An alternate approach is to accept that all of these reports have grains of truth, but that the intuitions and desires of the mystics themselves for a global worldview that matches what they wished were so, may have colored their visions. If one accepts that the spiritual universe is complex, and mysticism is itself a fallible process, then it is possible that some aspect of reincarnation, and of Christian heaven, could both be true.

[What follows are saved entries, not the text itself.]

When As3Ca2Cu4Ge (P-4m2) is calculated with DFT (r2SCAN), the elastic constant (C11) is 133 GPa, the elastic constant (C12) is 59.9 GPa, the elastic constant (C13) is 64.3 GPa, the elastic constant (C33) is 150 GPa, the elastic constant (C44) is 26.0 GPa and the elastic constant (C66) is 37.6 GPa. When BaCaNi (P21/m) is calculated with r²SCAN+rVV10 (remark: elastically unstable), the elastic constant (C11) is 21.2 GPa, the elastic constant (C12) is 14.6 GPa, the elastic constant (C13) is 11.5 GPa, the elastic constant (C22) is 41.3 GPa, the elastic constant (C23) is 5.2 GPa and the elastic constant (C33) is 33.2 GPa. When Ga2Te2Se (Imm2) is calculated with r²SCAN+rVV10, the elastic constant (C11) is 78.2 GPa, the elastic constant (C12) is 5.9 GPa, the elastic constant (C13) is 17.7 GPa, the elastic constant (C22) is 85.6 GPa, the elastic constant (C23) is 18.9 GPa and the elastic constant (C33) is 39.1 GPa. When C4H4N2S2 (P21/c) is calculated with r²SCAN+rVV10, the elastic constant (C46) is -1.2 GPa.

With GGA-PBE, we obtain for GeIr3Ni3Si2 (P-6, #174) (biaxially strained by -0.75% in the (0001) plane) a density of states within about 0.2 eV of the Fermi energy of 0.546 states/eV per atom, a strain energy of 1.010 meV/atom and an average in-plane stress (tensile positive) of -1.794 GPa.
Bi2S2Se (space group Immm) / r2SCAN meta-GGA / average volume per atom: 30 Å³/atom
rhombohedral Cu3Al4 (space group R3m) / DFT (PBEsol) / average volume per atom: 14 Å³/atom
Ta4V4Fe3Co (space group P4/nbm) / DFT (PBEsol) / average volume per atom: 14 Å³/atom
tetragonal Ag2CdGeS4 (space group I-42m) / DFT (PBEsol) / average volume per atom: 22 Å³/atom
orthorhombic Sr3Zn6Ga3Pb2Ge (space group Fmm2) / r2SCAN meta-GGA / average volume per atom: 22 Å³/atom
orthorhombic Y6Ru5Ag (space group Immm) / DFT (PBEsol) / average volume per atom: 19 Å³/atom
orthorhombic CsTl2NbTe2Se2 (space group Fmm2) / HSE06 hybrid DFT / average volume per atom: 38 Å³/atom
BiSbSeTe2 (space group R-3m) / r2SCAN+D3(BJ) / average volume per atom: 32 Å³/atom
AgCoTe2 (space group R-3m) / DFT (PBEsol) / average volume per atom: 24 Å³/atom
orthorhombic CsGaH4 (space group Pnma) / DFT (PBEsol) / average volume per atom: 18 Å³/atom
hexagonal Y3IrAu2In3 (space group P-62m) / r2SCAN meta-GGA / average volume per atom: 22 Å³/atom
cubic ScPdNi4 (space group F-43m) / r2SCAN meta-GGA / average volume per atom: 13 Å³/atom
monoclinic SrZnSn2 (space group P21/m) / DFT (PBEsol) / average volume per atom: 26 Å³/atom
tetragonal strontium yttrium tantalate (Sr2YTaO6) (space group I4/m) / MACE-MPA-0 (machine-learned potential) / average volume per atom: 15 Å³/atom; vs measured: Sr2YTaO6 (P21/c): volume 14.04 Å³/atom (293 K, diffraction)
Hf3ZrTiSe10 (space group Cm) / HSE06+D3 / average volume per atom: 25 Å³/atom
TiAgAuGa (space group P4/nmm) / HSE06 hybrid DFT / average volume per atom: 17 Å³/atom
ZrNi2Cu (space group I4/mmm) / EAM (force field) / average volume per atom: 13 Å³/atom
tetragonal MnCu2Ga3 (space group P4/mmm) / MACE-MPA-0 (machine-learned potential) / average volume per atom: 14 Å³/atom
monoclinic Tl2TiCl2Br4 (space group C2/m) / DFT (PBEsol) / average volume per atom: 28 Å³/atom
hexagonal Ba6Zn6Ge3SnSi2 (space group P-62m) / DFT (PBEsol) / average volume per atom: 27 Å³/atom
orthorhombic BaPt2P (space group Fddd) / DFT (PBEsol) / average volume per atom: 26 Å³/atom
Ta4RuRh3Ga2Al2 (space group Imm2) / SevenNet-l3i5 (machine-learned potential) / average volume per atom: 16 Å³/atom
orthorhombic ZrRhGe (space group Pnma) / r2SCAN meta-GGA / average volume per atom: 17 Å³/atom
rock salt scandium(III) nitride / DFT-LDA / average volume per atom: 11 Å³/atom; vs measured: volume 10.94 Å³/atom (diffraction)
tetragonal LuAu4 (space group I4/m) / DFT (PBEsol) / average volume per atom: 18 Å³/atom
RbWCl6 (space group R-3m) / DFT (PBEsol) / average volume per atom: 28 Å³/atom
monoclinic Fe3PdPt3Ni2 (space group Cm) / r2SCAN meta-GGA / average volume per atom: 13 Å³/atom
BaIn6Ga2 (space group P4/mmm) / MACE-MPA-0 (machine-learned potential) (remark: doubtful: it relaxed to a cell whose proportions differ from the given one's by over 8%) / average volume per atom: 27 Å³/atom
monoclinic Sc3AsSe2 (space group C2/m) / PET-MAD-S 1.6 (machine-learned potential) / average volume per atom: 20 Å³/atom
SnGe3PbC5 (space group R3m) / r2SCAN+rVV10 / average volume per atom: 14 Å³/atom
orthorhombic MnCo2Ni5 (space group Fmm2) / MACE-MPA-0 (machine-learned potential) / average volume per atom: 11 Å³/atom
monoclinic AgCuIn2TeS3 (space group Cm) / r2SCAN meta-GGA / average volume per atom: 25 Å³/atom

Calculated properties

AgYF4 (space group Cm, #8) was studied in r2SCAN meta-GGA, where its depth of the self-trapped hole's level equals 3.20 eV and its hole self-trapping energy equals 1.47 eV.

Within r2SCAN+rVV10, bismuth tetrathiophosphate (space group Ibca, #73) is found to have a depth of the self-trapped hole's level of 1.02 eV and a hole self-trapping energy of 0.22 eV.

CdCeF6 (space group R-3, #148) was studied in r2SCAN meta-GGA, where its depth of the self-trapped hole's level equals 3.06 eV, its hole self-trapping energy equals 1.15 eV and its hole hopping barrier equals 0.29 eV.

Within r2SCAN+rVV10, CNS2F5 (space group P-1, #2) is found to have a depth of the self-trapped hole's level of 1.00 eV, a hole self-trapping energy of 0.43 eV and a hole hopping barrier of 0.19 eV.

Within r2SCAN meta-GGA, alpha-Hg2Te2O7 is found to have a depth of the self-trapped hole's level of 0.89 eV and a hole self-trapping energy of 0.35 eV.

La4Bi2O9 (space group P1) was studied in r2SCAN meta-GGA, where its depth of the self-trapped hole's level equals 1.76 eV, its hole self-trapping energy equals 0.76 eV and its depth of the level of a hole self-trapped on O equals 1.76 eV.

Within r2SCAN meta-GGA, orthorhombic MoBi2O6 is found to have a depth of the self-trapped hole's level of 0.91 eV and a hole self-trapping energy of 0.26 eV.

Within r2SCAN meta-GGA, K2Zn(SO4)2·6H2O (space group P21/c) is found to have a depth of the self-trapped hole's level of 3.28 eV and a hole self-trapping energy of 1.37 eV.

Within r2SCAN+rVV10, Ba2SiTe2S2 (space group P21/m) is found to have a depth of the self-trapped hole's level of 0.72 eV and a hole self-trapping energy of 0.05 eV.

Hg2Br3F (space group C2/m) was studied in r2SCAN+rVV10, where its depth of the self-trapped hole's level equals 1.84 eV and its hole self-trapping energy equals 0.57 eV.

Within r2SCAN meta-GGA, TeSeO4 (space group Ima2, #46) is found to have a depth of the self-trapped hole's level of 1.41 eV and a hole self-trapping energy of 0.54 eV.

Ga(OH)2Cl (space group C2/c) was studied in r2SCAN+rVV10, where its depth of the self-trapped hole's level equals 2.77 eV and its hole self-trapping energy equals 1.00 eV.

Sn4HfMg4GeF30 (space group P1, #1) was studied in r2SCAN meta-GGA, where its depth of the self-trapped hole's level equals 3.49 eV and its hole self-trapping energy equals 1.72 eV.

Within r2SCAN meta-GGA, Ag3YSi2O7 (space group P6_3/m, #176) is found to have a depth of the self-trapped hole's level of 2.28 eV and a hole self-trapping energy of 1.20 eV.

Within r2SCAN meta-GGA, KCuCO3 (space group C2/m) is found to have a depth of the self-trapped hole's level of 0.55 eV and a hole self-trapping energy of 0.13 eV.

Ge2NbOF7 (space group P2_1, #4) was studied in r2SCAN+rVV10, where its depth of the self-trapped hole's level equals 2.93 eV and its hole self-trapping energy equals 1.36 eV.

  • how is my "method" "extremely flawed"? How have I offered any false dichotomy? All I said it was simpler and more satisfying than several alternatives. That's not a "false dichotomy"
    – user62727
    Commented Sep 26, 2022 at 2:09
  • Nowhere even do I deny we can have direct access to anything. Strange and overly rhetorical. I, like many, am suspicious of people that start helpful answers with "you are clearly mistaken somewhere"
    – user62727
    Commented Sep 26, 2022 at 2:11
  • either e.g. an after-life involves a new existence in heaven or hell, or not. i said i found this inflationary. that is no way a false dichotomy. this is a philosophy site, not a mysticism site. perhaps you could look for one? it's attitudes like this that makes me sad to believe in an afterlife
    – user62727
    Commented Sep 26, 2022 at 2:18
  • sorry id i seem confrontational at all. I do find that annoying though
    – user62727
    Commented Sep 26, 2022 at 4:16
  • @who_cares My answer spelled out how intuitive rationalism is a seriously flawed approach to determining what exists in our world. If you have questions or clarification requests on those points, please suggest them. The rationale that either karma or heaven exist is a false dichotomy. No matter how many intuitions you have about parsimony or rationalism, critiques of heaven will not make karma more likely, because it is not the only option to heaven.
    – Dcleve
    Commented Sep 26, 2022 at 4:57

If you want to say that any after-life won't involve any agency (which I think is inflationary, against most authorities), free or otherwise, then maybe it doesn't matters what you call anything and how it fits into any religious system. Choose a means to it, at best.

The reasons for believing it occurs (or does not occur) should be sufficient to think clearly about it.